The space industry is developing at a significant pace. Probably, to the uninitiated reader it seems that the main successes are made by such companies as SpaceX or NASA’s government programs, launching new types of rockets and large-scale missions. However, the industry owes its progress to startups and companies that innovate in less visible but equally important areas. One such company is Orbion, an organization founded in 2016 that manufactures thrusters for small satellites, which decreases the cost of launches several times.
Orbion founders are Lyon King, a graduate and professor at MTU (Michigan Technological University), and Jason Sommerville, a colleague and co-author of many King’s papers. Both entrepreneurs have extensive experience in space development and are inventors themselves. For example, the technology that Orbion uses to build engines was invented and patented by King and Sommerville, as well as seven other inventions that King created independently or in collaboration with MTU.
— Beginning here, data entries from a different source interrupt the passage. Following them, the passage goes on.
{"compound": "thermal ALD cycle Mo(CO)6/purge/O3/purge/H2/purge for Mo growth on Mo(321)", "system": "doses: 10 Pa for 2 s then 100 Pa for 10 s then 100 Pa for 10 s, with 5 s purges", "method": "a mean-field microkinetic model on rev-vdW-DF2 (worse than guessing on published processes)", "remark": "this model missed its lab check; every site acts as a step edge in the model; the model has no sink for the precursor's carbon, so any that stays limits growth; saturation is unsure, as dense layers rebuild the surface; by-products leave only because the model's crowding weakens their binding; unlimited, CVD-like growth from an endless supply of gas, with solid C favoured", "net Mo GPC at 300 °C [atoms/nm²]": 53000, "net Mo GPC at 400 °C [atoms/nm²]": 15000}
{"compound": "thermal ALD of Mo3Si on Si-terminated Mo3Si(110) from MoBr4, then Si2Cl6, then H2", "system": "doses: 10 Pa for 2 s then 100 Pa for 10 s then 100 Pa for 10 s, with 5 s purges", "method": "a mean-field microkinetic model on rev-vdW-DF2 (worse than guessing on published processes)", "remark": "this model missed its lab check; growth from the precursor alone may be false; self-limited growth, off the film's composition; the amount may depend on the film's assumed reach", "net Mo GPC at 400 °C [atoms/nm²]": 4.2, "net Si GPC at 400 °C [atoms/nm²]": 0.69}
{"compound": "thermal atomic layer deposition of MoSi2 on the Si-terminated (10-11) surface of hexagonal MoSi2 using MoCl5 followed by Si2H6", "system": "doses: 10 Pa for 2 s then 100 Pa for 10 s, with 5 s purges", "method": "a mean-field microkinetic model on optB88-vdW//rev-vdW-DF2 (worse than guessing on published processes)", "remark": "this model missed its lab check; some by-products' volatility is assumed; saturation is unsure, as dense layers rebuild the surface; no growth of MoSi2; that may be false, as this functional puts deposition too far uphill; the amount may depend on the film's assumed reach", "net Mo GPC at 100 °C [atoms/nm²]": 0.00, "net Si GPC at 100 °C [atoms/nm²]": 0.00, "net Mo GPC at 200 °C [atoms/nm²]": 0.00, "net Si GPC at 200 °C [atoms/nm²]": 0.00}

DFT results

r2SCAN meta-GGA run on ilmenite-type ZnSiO3 (R-3), +1.2% uniaxial strain along [0001] (remark: doubtful) finished: hole effective mass (harmonic mean over directions) = 2.257 m₀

Simulation summary

orthorhombic KNa$_2$VO$_3$ (No. 62)
functional: PBE+U
volume: 15.8 Å³/atom

Mg2GeSiO6 (R3), -2.4% biaxial strain in the (0001) plane
functional: rigid-ion Morse (force field)
volume: 9.3 Å³/atom

trigonal Rb$_2$PtC$_2$ (No. 164)
functional: optB88-vdW
volume: 26.5 Å³/atom
observed: volume 26.08 Å³/atom (diffraction)

hexagonal Mg$_2$Pd$_3$O$_8$ (No. 186)
functional: GGA-PBEsol
volume: 11.0 Å³/atom

hexagonal Mn$_2$AsP$_2$ (No. 194)
functional: rev-vdW-DF2
volume: 12.9 Å³/atom

cubic LiIn (No. 221)
functional: GGA-PBE
volume: 20.1 Å³/atom
observed: LiIn (Fd-3m): volume 19.53 Å³/atom (diffraction)

orthorhombic HfTi$_2$VO$_8$ (No. 47), +1% uniaxial strain parallel to [001]
functional: GGA-PBE
volume: 11.1 Å³/atom

orthorhombic SnWO$_5$ (No. 31)
functional: PET-OMAD-S (machine-learned potential)
volume: 14.1 Å³/atom

orthorhombic TiTaNbRu$_3$ (No. 25), pressure: 4 GPa
functional: GGA-PBEsol
volume: 14.8 Å³/atom

trigonal CdZnTe$_2$ (No. 156)
functional: GGA-PBEsol
volume: 31.0 Å³/atom

CuAlO2 (P4/mmm)
functional: PBE+D3(BJ)
volume: 10.5 Å³/atom
observed: CuAlO2 (R-3m): volume 10.04 Å³/atom (diffraction)

orthorhombic TaVN$_2$ (No. 25), -2% uniaxial strain parallel to [100]
functional: revPBE
volume: 9.9 Å³/atom

rhombohedral AgTlSe$_2$ (No. 160)
functional: PET-OMat-S (machine-learned potential)
volume: 30.4 Å³/atom
observed: AgTlSe2 (P-31m): volume 28.01 Å³/atom (diffraction)

cubic Li$_2$O (No. 225), +1% biaxial strain parallel to (111)
functional: LAK
volume: 8.0 Å³/atom
observed: unstrained Li2O (Fm-3m): volume 8.23 Å³/atom (diffraction)

rhombohedral Zn$_2$SeTe (No. 160), -2% uniaxial strain parallel to [0001]
functional: CHGNet 0.3.0 (machine-learned potential)
volume: 26.5 Å³/atom

antifluorite Li$_2$Se (No. 225)
functional: PET-OMat-S (machine-learned potential)
volume: 18.0 Å³/atom
observed: volume 18.05 Å³/atom (diffraction)

orthorhombic HfZrMo$_2$N$_4$ (No. 25)
functional: SevenNet-0 (machine-learned potential)
volume: 11.1 Å³/atom

monoclinic WTi$_3$O$_8$ (No. 12)
functional: CHGNet 0.3.0 (machine-learned potential)
volume: 11.1 Å³/atom

orthorhombic MgZn$_2$O$_3$ (No. 36), -1.5% biaxial strain parallel to (001)
functional: rigid-ion Morse (force field)
volume: 11.7 Å³/atom

Mg4PdZn (C2/m), +0.5% uniaxial strain along [010]
functional: GGA-PBE
volume: 18.7 Å³/atom

cubic Ba$_2$ZrTiO$_6$ (No. 225)
functional: LAK
volume: 14.1 Å³/atom

orthorhombic Ta$_2$O$_5$ (No. 59), +0.75% biaxial strain parallel to (001)
functional: PET-MAD-S 1.6 (machine-learned potential)
volume: 14.0 Å³/atom
observed: unstrained Ta2O5 (Pmmm): volume 12.73 Å³/atom (diffraction)

mixed-valence perovskite AuCsBr3
functional: GGA-PBE
volume: 37.4 Å³/atom

B2 YZn, +2% biaxial strain parallel to (111)
functional: LDA
volume: 21.6 Å³/atom
observed: unstrained YZn (Pm-3m): volume 22.90 Å³/atom (diffraction)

Compound; Space group; Case; Theory; Remark; Result; observed
V2AlC; R-3m; -; r2SCAN meta-GGA; -; "ρ_calc 4.842 g/cm3; mean distance to the closest neighbouring atom 2.198 Å; cell parameter a 2.894 Å; length of lattice vector c 19.98 Å; mean distance d_avg of the 3 nearest atoms from the V site 2.002 Å"; V2AlC (211 MAX phase, P63/mmc): density = 4.8 g/cm³
Mg4P6As12S; I-43m; -; r2SCAN meta-GGA; -; "ρ_calc 3.367 g/cm3; mean distance to the closest neighbouring atom 2.326 Å; cell parameter a 10.62 Å; mean distance d_avg of the 2 nearest atoms from the As site 2.286 Å"; -
CdCo3O4; P-4m2; -; r2SCAN meta-GGA; not the ground state; "ρ_calc 5.763 g/cm3; mean distance to the closest neighbouring atom 1.998 Å; cell parameter a 3.339 Å; length of lattice vector c 9.131 Å; mean distance d_avg of the 4 nearest atoms from the Co site 1.972 Å"; -
Cr5Mn; Cmmm; -; r2SCAN meta-GGA; doubtful; "ρ_calc 6.566 g/cm3; mean distance to the closest neighbouring atom 2.578 Å; avg. distance from Mn to its 14 NNs 2.757 Å"; -
elpasolite Cs2NaInBr6; -; -; r2SCAN meta-GGA; -; "ρ_calc 4.203 g/cm3; mean distance to the closest neighbouring atom 2.961 Å; cell parameter a 11.18 Å; avg. distance from Br to its 2 NNs 2.794 Å"; -
Ga5N2AsSb2; R3m; -; GGA-PBEsol; -; "ρ_calc 5.781 g/cm3; mean distance to the closest neighbouring atom 2.216 Å; cell parameter a 3.794 Å; length of lattice vector c 48.05 Å; average distance from the Ga site to its first coordination shell 2.314 Å"; -
HfNbN2; Pmm2; -; r2SCAN meta-GGA; -; "ρ_calc 10.94 g/cm3; mean distance to the closest neighbouring atom 2.250 Å; cell parameter a 2.882 Å; unit-cell edge length b 3.020 Å; length of lattice vector c 5.224 Å; mean distance d_avg of the 6 nearest atoms from the Hf site 2.267 Å"; -
gahnite (ZnAl2O4); -; under biaxial strain of -1% in the (110) plane; r2SCAN meta-GGA; -; "ρ_calc 4.681 g/cm3; mean distance to the closest neighbouring atom 1.905 Å; min. Al–1NN distance 1.898 Å; maximum first-shell Al–neighbour separation r_max 1.911 Å; strain perpendicular to the (110) plane 0.681 %"; unstrained ZnAl2O4 (gahnite, Fd-3m): density = 4.55 g/cm³ (specific gravity of mineral)
CaPb2TeO6; C2/m; -; HSE06 hybrid DFT; -; "ρ_calc 7.874 g/cm3; mean distance to the closest neighbouring atom 2.083 Å; cell parameter a 9.956 Å; unit-cell edge length b 5.799 Å; length of lattice vector c 5.992 Å; lattice angle β of the conventional cell 124.2 deg"; CaPb2TeO6 (monoclinic): density = 7.888 g/cm³ (X-ray density)
InGaN2; Cm; -; r2SCAN meta-GGA; -; "ρ_calc 6.567 g/cm3; mean distance to the closest neighbouring atom 2.004 Å; cell parameter a 12.37 Å; unit-cell edge length b 3.357 Å; length of lattice vector c 5.857 Å; lattice angle β of the conventional cell 117.8 deg"; -
ScWN3; Pm; -; GGA-PBEsol; -; "ρ_calc 6.694 g/cm3; mean distance to the closest neighbouring atom 1.926 Å; cell parameter a 3.962 Å; unit-cell edge length b 3.424 Å; length of lattice vector c 5.323 Å; lattice angle β of the conventional cell 111.5 deg"; -
WRu3; Pm-3m; -; r2SCAN meta-GGA; -; "ρ_calc 14.36 g/cm3; mean distance to the closest neighbouring atom 2.710 Å; cell parameter a 3.833 Å; minimum distance from W to any other atom 2.710 Å"; -
Zn2CuAs; Fm-3m; -; r2SCAN meta-GGA; -; "ρ_calc 7.301 g/cm3; mean distance to the closest neighbouring atom 2.709 Å; cell parameter a 6.257 Å; mean distance d_avg of the 8 nearest atoms from the Zn site 2.709 Å"; -
MgZrAu2; P63/mmc; -; r2SCAN meta-GGA; -; "ρ_calc 10.99 g/cm3; mean distance to the closest neighbouring atom 2.766 Å; cell parameter a 4.564 Å; length of lattice vector c 8.530 Å; mean distance d_avg of the 8 nearest atoms from the Zr site 2.955 Å"; -
Bi3GaSe6; R3m; -; r2SCAN+D3(BJ); -; "ρ_calc 7.184 g/cm3; mean distance to the closest neighbouring atom 2.802 Å; cell parameter a 4.025 Å; length of lattice vector c 57.84 Å; mean distance d_avg of the 6 nearest atoms from the Ga site 2.718 Å"; -
ZnHgPb2O6; R3; -; r2SCAN meta-GGA; -; "ρ_calc 9.710 g/cm3; mean distance to the closest neighbouring atom 2.119 Å; cell parameter a 5.607 Å; length of lattice vector c 14.63 Å; avg. distance from Zn to its 6 NNs 2.145 Å; avg. distance from Hg to its 6 NNs 2.493 Å"; -
WNi4; R-3m; -; r2SCAN meta-GGA; -; "ρ_calc 11.65 g/cm3; mean distance to the closest neighbouring atom 2.488 Å; cell parameter a 2.596 Å; length of lattice vector c 30.67 Å; mean distance d_avg of the 12 nearest atoms from the Ni site 2.553 Å"; -
Zr2Sn; I4/mmm; -; GGA-PBEsol; -; "ρ_calc 7.663 g/cm3; mean distance to the closest neighbouring atom 3.040 Å; cell parameter a 3.707 Å; length of lattice vector c 9.500 Å; mean distance d_avg of the 14 nearest atoms from the Zr site 3.265 Å"; -
NiPdIn4; P4/mmm; -; r2SCAN meta-GGA; -; "ρ_calc 8.361 g/cm3; mean distance to the closest neighbouring atom 2.697 Å; cell parameter a 4.435 Å; length of lattice vector c 6.305 Å; mean distance d_avg of the 8 nearest atoms from the Pd site 2.757 Å"; -
KAg2PSe4; I-42m; -; HSE06 hybrid DFT; -; "ρ_calc 4.683 g/cm3; mean distance to the closest neighbouring atom 2.479 Å; cell parameter a 6.957 Å; length of lattice vector c 8.818 Å; average distance from the Se site to its first coordination shell 2.213 Å"; -
TaNiRhZn; I-4m2; -; r2SCAN meta-GGA; -; "ρ_calc 12.39 g/cm3; mean distance to the closest neighbouring atom 2.657 Å; cell parameter a 3.883 Å; length of lattice vector c 7.252 Å; mean distance d_avg of the 12 nearest atoms from the Ni site 2.686 Å"; -
Ca3Hf2ZrO9; Cmmm; -; HSE06 hybrid DFT; -; "ρ_calc 5.746 g/cm3; mean distance to the closest neighbouring atom 2.143 Å; cell parameter a 5.780 Å; unit-cell edge length b 17.49 Å; length of lattice vector c 4.073 Å; mean distance d_avg of the 12 nearest atoms from the Ca site 2.900 Å"; -
Ti3MoAl2; P4/mmm; -; r2SCAN meta-GGA; -; "ρ_calc 5.056 g/cm3; mean distance to the closest neighbouring atom 2.737 Å; cell parameter a 3.222 Å; length of lattice vector c 9.289 Å; mean distance d_avg of the 14 nearest atoms from the Al site 2.960 Å"; -
TiTaAl; P63/mmc; -; r2SCAN meta-GGA; -; "ρ_calc 8.553 g/cm3; mean distance to the closest neighbouring atom 2.674 Å; cell parameter a 4.584 Å; length of lattice vector c 5.457 Å; mean distance d_avg of the 14 nearest atoms from the Ta site 2.942 Å"; -
BeCdZn2O4; R3m; -; r2SCAN meta-GGA; -; "ρ_calc 5.727 g/cm3; mean distance to the closest neighbouring atom 1.861 Å; cell parameter a 3.135 Å; length of lattice vector c 32.31 Å; mean distance d_avg of the 4 nearest atoms from the O site 1.965 Å"; -
CaLaCu2As2; P-3m1; -; r2SCAN meta-GGA; -; "ρ_calc 6.098 g/cm3; mean distance to the closest neighbouring atom 2.645 Å; cell parameter a 4.153 Å; length of lattice vector c 8.313 Å; mean distance d_avg of the 3 nearest atoms from the Cu site 2.401 Å"; -
Au2In5Sn3; P1; -; r2SCAN meta-GGA; -; "ρ_calc 8.825 g/cm3; mean distance to the closest neighbouring atom 2.850 Å; cell parameter a 6.388 Å; unit-cell edge length b 6.585 Å; length of lattice vector c 6.768 Å; avg. distance from Sn to its 4 NNs 2.950 Å"; -
LiZnAsO4; I-4; -; HSE06 hybrid DFT; -; "ρ_calc 3.855 g/cm3; mean distance to the closest neighbouring atom 1.774 Å; cell parameter a 4.819 Å; length of lattice vector c 7.836 Å"; -
Hg2As3P; Pc; -; r2SCAN meta-GGA; -; "ρ_calc 6.877 g/cm3; mean distance to the closest neighbouring atom 2.427 Å; cell parameter a 5.457 Å; unit-cell edge length b 10.24 Å; length of lattice vector c 7.863 Å; lattice angle β of the conventional cell 133.8 deg"; -
Ti8Al2BiSb; P-1; -; r2SCAN meta-GGA; -; "ρ_calc 6.027 g/cm3; mean distance to the closest neighbouring atom 2.814 Å; cell parameter a 5.139 Å; unit-cell edge length b 6.809 Å; length of lattice vector c 7.280 Å; avg. distance from Sb to its 12 NNs 2.956 Å"; -
Na2AgCuTe2; P-6m2; -; r2SCAN meta-GGA; -; "ρ_calc 5.187 g/cm3; mean distance to the closest neighbouring atom 2.883 Å; cell parameter a 4.586 Å; length of lattice vector c 8.306 Å; mean distance d_avg of the 12 nearest atoms from the Na site 3.365 Å"; -
SnGe3O8; Immm; -; r2SCAN meta-GGA; -; "ρ_calc 6.424 g/cm3; mean distance to the closest neighbouring atom 1.898 Å; cell parameter a 5.915 Å; unit-cell edge length b 6.322 Å; length of lattice vector c 6.424 Å; avg. distance from Ge to its 6 NNs 1.907 Å"; -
* the gas-phase ion-pair formation e⁻ + SnMe(NMe2)2 → Sn(NMe2)2⁺ + CH3⁻ + e⁻: PBE0-D3(BJ)//ωB97X-D3(BJ) (remark: not checked against measurements) thermodynamic threshold energy at 0 K 8.03 eV
* vacuum-separated ZrO₂ (001) slab containing 7 cation planes and constructed from the tetragonal structure (space group P42/nmc), 3.6 x 3.6 x 5.2 Å reference cell for hkl, uncovered surfaces: one-shot HSE06 on r²SCAN+rVV10 orbitals and geometries (remark: not checked against measurements) γ_surf (mean of both faces) 1.27 J/m^2, energy with respect to the bulk monoclinic (P21/c) phase 388.8 meV per cation, ΔE_bulk of the parent phase relative to the m-phase (P21/c) 96.6 meV per cation
* gas-phase reaction Lu(NEt2)3 → Lu(NEt2)2 + NEt2: r²SCAN-D4//PBE0-D3(BJ) (remark: not checked against measurements) bond dissociation enthalpy (BDE) at 298 K 336.2 kJ mol⁻¹
* 2-atom Mo cluster on TiN(111), with a full layer of O in the places of the next N, and H on one O in three, best structure from the search, no reaction with the substrate: RPBE (remark: the same calculation in r2SCAN+rVV10 missed its lab check; rests on an intact structure that is metastable against reacting with the surface; an idealized termination) binding energy per atom relative to isolated adatoms (positive = bound) 1.05 eV, detachment energy of one atom to an isolated adatom 2.10 eV
* thermal ALD of NiSi on Ni/Si-terminated NiSi(111) from Ni(tmeda)Cl2, then Si3H8, doses: 10 Pa for 2 s then 100 Pa for 10 s, with 5 s purges, tmeda: tetramethylethylenediamine: a mean-field microkinetic model on rev-vdW-DF2 (worse than guessing on published processes) (remark: this model missed its lab check; growth from the precursor alone may be false; the model has no sink for the precursor's carbon, so any that stays limits growth; some by-products' volatility is assumed; self-limited growth, off the film's composition; the amount may depend on the film's assumed reach) net GPC (Ni, 200 °C) 17 atoms/nm², net GPC (Si, 200 °C) 34 atoms/nm², net GPC (Ni, 300 °C) 19 atoms/nm², net GPC (Si, 300 °C) 38 atoms/nm², net GPC (Ni, 400 °C) 21 atoms/nm², net GPC (Si, 400 °C) 42 atoms/nm²
* La4MgIr in F-43m, r2SCAN structure: LAK + Boltzmann transport with a constant relaxation time (remark: the same calculation in r2SCAN missed its lab check on Hall coefficients for a constant mean free path) ordinary Hall coefficient for ωcτ ≪ 1 at 295 K (RH < 0 for electrons) -21.4 ×10⁻¹⁰ m³/C
* zinc-blende-type Al₀.₇₅Sc₀.₂₅N alloyed with Hf, with cation-site fractions of 6.25% Hf and 2.08% compensating vacancies, zero pressure, one Al₃₂Sc₁₂Hf₃N₄₈ SQS: r²SCAN+rVV10 average QTAIM atomic charge of Al 2.48 e, average QTAIM atomic charge of Sc 1.86 e, average QTAIM atomic charge of Hf 2.27 e, average QTAIM atomic charge of N -2.26 e
* amorphous multicomponent oxide with In, Ga and Zn cations in a mole ratio of 2:1:1, Ga atom (bonded to 4 O; 3.82 Å from the defect) at interstitial H (charge +1; as a hydroxyl; nearest metals Ga at 2.4 Å, In at 2.7 Å, In at 2.8 Å, Ga at 2.9 Å and Zn at 3.0 Å): r²SCAN (remark: such values missed their lab check; a learned potential made the glass) nuclear quadrupole coupling constant C_Q of ⁷¹Ga 8.1 MHz, quadrupolar asymmetry parameter ηQ 0.73
* centrosymmetric orthorhombic Hf₀.₇₅Zr₀.₂₅O₂ (Pbcn), zero pressure, one Hf₂₄Zr₈O₆₄ SQS: r²SCAN+rVV10 effective coordination number around Hf 5.9, mean bond length of hafnium atoms 2.082 Å, effective coordination number around Zr 5.8, mean bond length of zirconium atoms 2.095 Å, effective coordination number around O 2.9, mean bond length of oxygen atoms 2.085 Å
* gas-phase reaction GaEt3 → GaEt2 + Et: a collision-limit estimate on ωB97M(2)//PBE0-D3(BJ) (remark: not checked against measurements) log₁₀ of the upper-bound high-pressure-limit rate coefficient in s⁻¹ at 200 °C -13.0, log₁₀ of the upper-bound high-pressure-limit rate coefficient in s⁻¹ at 300 °C -7.2, log₁₀ of the upper-bound high-pressure-limit rate coefficient in s⁻¹ at 400 °C -3.2
* quartz (silica) in P3₂21, trigonal, N atom occupying an O lattice site paired with a C atom occupying a Si lattice site, charge state -1, C1 symmetry: PBEsol at r²SCAN's lattice (remark: the structure may be metastable in r2SCAN) d(C–N) at the defect 1.328 Å
* polar orthorhombic (Pca21) HfO2 with La on 6.25% of the cation sites and compensating vacancies on 1.56% of the O sites, (001) film at +2% biaxial strain, one quasi-random Hf30La2O63 cell, single domain, axis 1 the long one and 3 along the polarization as counted from fluorite: DFT-LDA (remark: not checked against measurements) elastic constant C11 293 GPa, elastic constant C22 359 GPa, elastic constant C33 341 GPa, elastic constant C23 114 GPa, elastic constant C13 92 GPa, elastic constant C12 100 GPa
* ligand redistribution ScBr₃(g) + Al(CH₃)₂Cl(g) → ScBr₂Cl(g) + Al(CH₃)₂Br(g): ωB97M-V//ωB97X-D3(BJ) (remark: not checked against measurements) 298 K reaction enthalpy 1.1 kJ mol⁻¹, Gibbs free energy of the products relative to the reactants at 100 °C and 1 bar -2.8 kJ mol⁻¹, Gibbs free energy of the products relative to the reactants at 200 °C and 1 bar -3.9 kJ mol⁻¹, Gibbs free energy of the products relative to the reactants at 300 °C and 1 bar -5.1 kJ mol⁻¹, Gibbs free energy of the products relative to the reactants at 400 °C and 1 bar -6.3 kJ mol⁻¹
* Re₂Al in I4/mmm, tetragonal, substitutional Re on the Al sublattice paired with a single Al vacancy: r²SCAN + transition-state theory with r²SCAN vibrations (remark: this method missed its lab check on diffusion in compounds; uses lower magnetic states in which it wasn't relaxed) log10 of the basal-plane defect diffusion coefficient in cm²/s at 300 °C -32.4
* rutile (titanium dioxide), F atom occupying an O lattice site: r²SCAN nearest-neighbor F-Ti distance (charge state 0) 2.09 Å, F displacement from the ideal lattice site, charge state 0 0.03 Å
* ruthenium aluminide in Pm3̄m, cubic, step running parallel to [010] on Al-terminated (100) terraces, single-height step on vicinal (501) with 14.9 Å wide terraces, no reconstruction, PBEsol lowest-energy edge at midpoint chemical potentials, minimum coordination number 6 at Al, 0.5 extra Al atoms per repeat unit with respect to the bulk and terraces: r²SCAN+rVV10 on rescaled PBEsol geometries (remark: such dipoles came out smaller than the few measured ones) step-edge dipole p_step per unit cell along the step (positive if the work function drops) -0.518 D
* defective SrTiO₃ in the perovskite structure with 1 Sr vacancy and 1 Ti-site W per 4 f.u., relaxed to zero stress, lowest-energy configuration sampled, SG P1: GGA-PBEsol (remark: not checked against measurements) lowest Γ-point optical phonon frequency (19-atom cell, no LO-TO splitting) 59 1/cm, maximum optical phonon frequency at Γ (19-atom cell, LO–TO splitting neglected) 902 1/cm
* substitutional rhodium on an titanium site in a-Ti₄₂Si₈N₅₀, averaged over sites: RPBE on r²SCAN geometries (remark: not checked against measurements; a learned potential made the glass; some hops don't start from their lowest state; some hops differ from the host atom's; sites were chosen for an easy hop of the host's atom) E_bind to an adjacent Ti vacancy (> 0 for attraction) -0.11 eV
* gaseous V(OH)⁻, quartet, anion of: hydroxovanadium: ωB97X-D3(BJ) internuclear separation R(V–O) 1.871 Å
* amorphous multicomponent oxide with In, Ga and Zn cations in a mole ratio of 5:1:6, Zn atom (bonded to 5 O; 3.98 Å from the defect) at an O vacancy (charge 0; the missing O was bonded to 1 In, 1 Ga and 2 Zn; nearest metals Ga at 1.5 Å, In at 2.0 Å, Zn at 2.1 Å, Zn at 2.8 Å and Zn at 2.9 Å): LAK on r²SCAN geometries (remark: such values missed their lab check; a learned potential made the glass) ⁶⁷Zn quadrupolar coupling constant C_Q 17.3 MHz
* Cu in Fm-3m, Y on Cu's site at the top of the slip by 1/6[11-2] on (111): r²SCAN (remark: not checked against measurements) ΔE_seg (site adjacent to the fault plane, nearest position, negative = segregation favored) -0.220 eV, change in fault energy per 1% of sites, estimated for a dilute random solid solution -12.4 mJ/m²
* gaseous ZrCp⁺, triplet, cation of: (cyclopentadienyl)zirconium: B2GP-PLYP-D3(BJ)//ωB97X-D3(BJ) (remark: the singlet is spin-contaminated, so the true gap is probably about twice this) singlet–triplet electronic energy gap (ES − ET) 0.15 eV
* SiH₃CH₂CHCH₂ adsorbed on the Si-terminated NiSi₂(111) surface: r²SCAN+rVV10//rev-vdW-DF2 (remark: the same calculation in rev-vdW-DF2 missed its lab check on binding energies) Gibbs free energy change on adsorption (harmonic) at 200 °C and 10 Pa 0.18 eV, Gibbs free energy change on adsorption (harmonic) at 300 °C and 10 Pa 0.46 eV, Gibbs free energy change on adsorption (harmonic) at 400 °C and 10 Pa 0.75 eV
* CaPtSi in P2₁/c, monoclinic, structure optimized with r2SCAN, axes chosen so that c > a > b: r²SCAN ρλ product (constant mean free path, from the direction-averaged conductivity) 36.7 ×10⁻¹⁶ Ω m²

Moreover, King and Sommerville know how to find investments using different ways and means. In June 2017, Orbion opened a seed round of investment, which lasted until August 2019 and brought the company $ 2.4 million, and it simultaneously held a Series A funding round, receiving $ 9.2 million. However, such a volume of investments cannot cover all the necessary costs for the creation of robotic lines for the production of space technologies. So, King and Sommerville decided to attract the attention of more prominent investors. In August 2020, Orbion and AST & Science (AST) announced a collaboration to cover the entire earth with high quality and stable 4G and 5G mobile connections. However, an analysis of the sources indicates that this cooperation was only an agreement between the companies to attract the attention of the public and investors, since neither the timing of the project nor the size of the contracts has been published yet.
Orbion required this attention because it has excellent potential to interest many companies. Company is engaged in the industrial production of the Aurora thruster based on high-performance Hall-effect propulsion systems. The advantage of the Aurora thruster is that it uses ionization, which makes the satellites more maneuverable and reduces the use of xeon fuel. Consequently, satellites last longer in space and increase the return on investment for their launches.
However, the main feature of Orbion is that it intends to robotize production lines and product testing. This approach to manufacturing, according to the company, will allow the creation and delivery of the Aurora thruster to customers within 6-8 days instead of 12-18 months and reduce its cost. Consequently, the launch of small satellites will become available to most startups thanks to Orbion.
These advantages and the smart move of the company’s leaders have brought Orbion several major investments and contracts. In June 2021, Orbion received $ 20 million in a Series B funding round, which is a significant incentive to launch mass production. Orbion should also supply four Aurora propulsion systems to Blue Canyon Technologies, which will be used for military purposes in the Blackjack program satellites. Moreover, the company received a $50,000 contract from the Air Force to investigate the capabilities of a high-thrust propulsion system to avoid collisions of small satellites as part of the AFWERX program. Thus, Orbion has several contracts to ensure its work for the coming years.
Nevertheless, virtually all of the company’s achievements are still theoretical. In 2019, CEO Brad King announced plans to retool factories and begin mass production in 2021, but the timeline has shifted to 2022. Moreover, it is possible that Orbion will need an additional round of funding. The robotization of the entire production and testing lines is costly. Given the number of orders and the anticipated increasing demand for small satellites, the company needs to expand its manufacturing structures significantly.
Orbion today has features of a company that could revolutionize the launch of small satellites. But despite its achievements in funding and contracting, the world can judge its success only after the launch of mass production.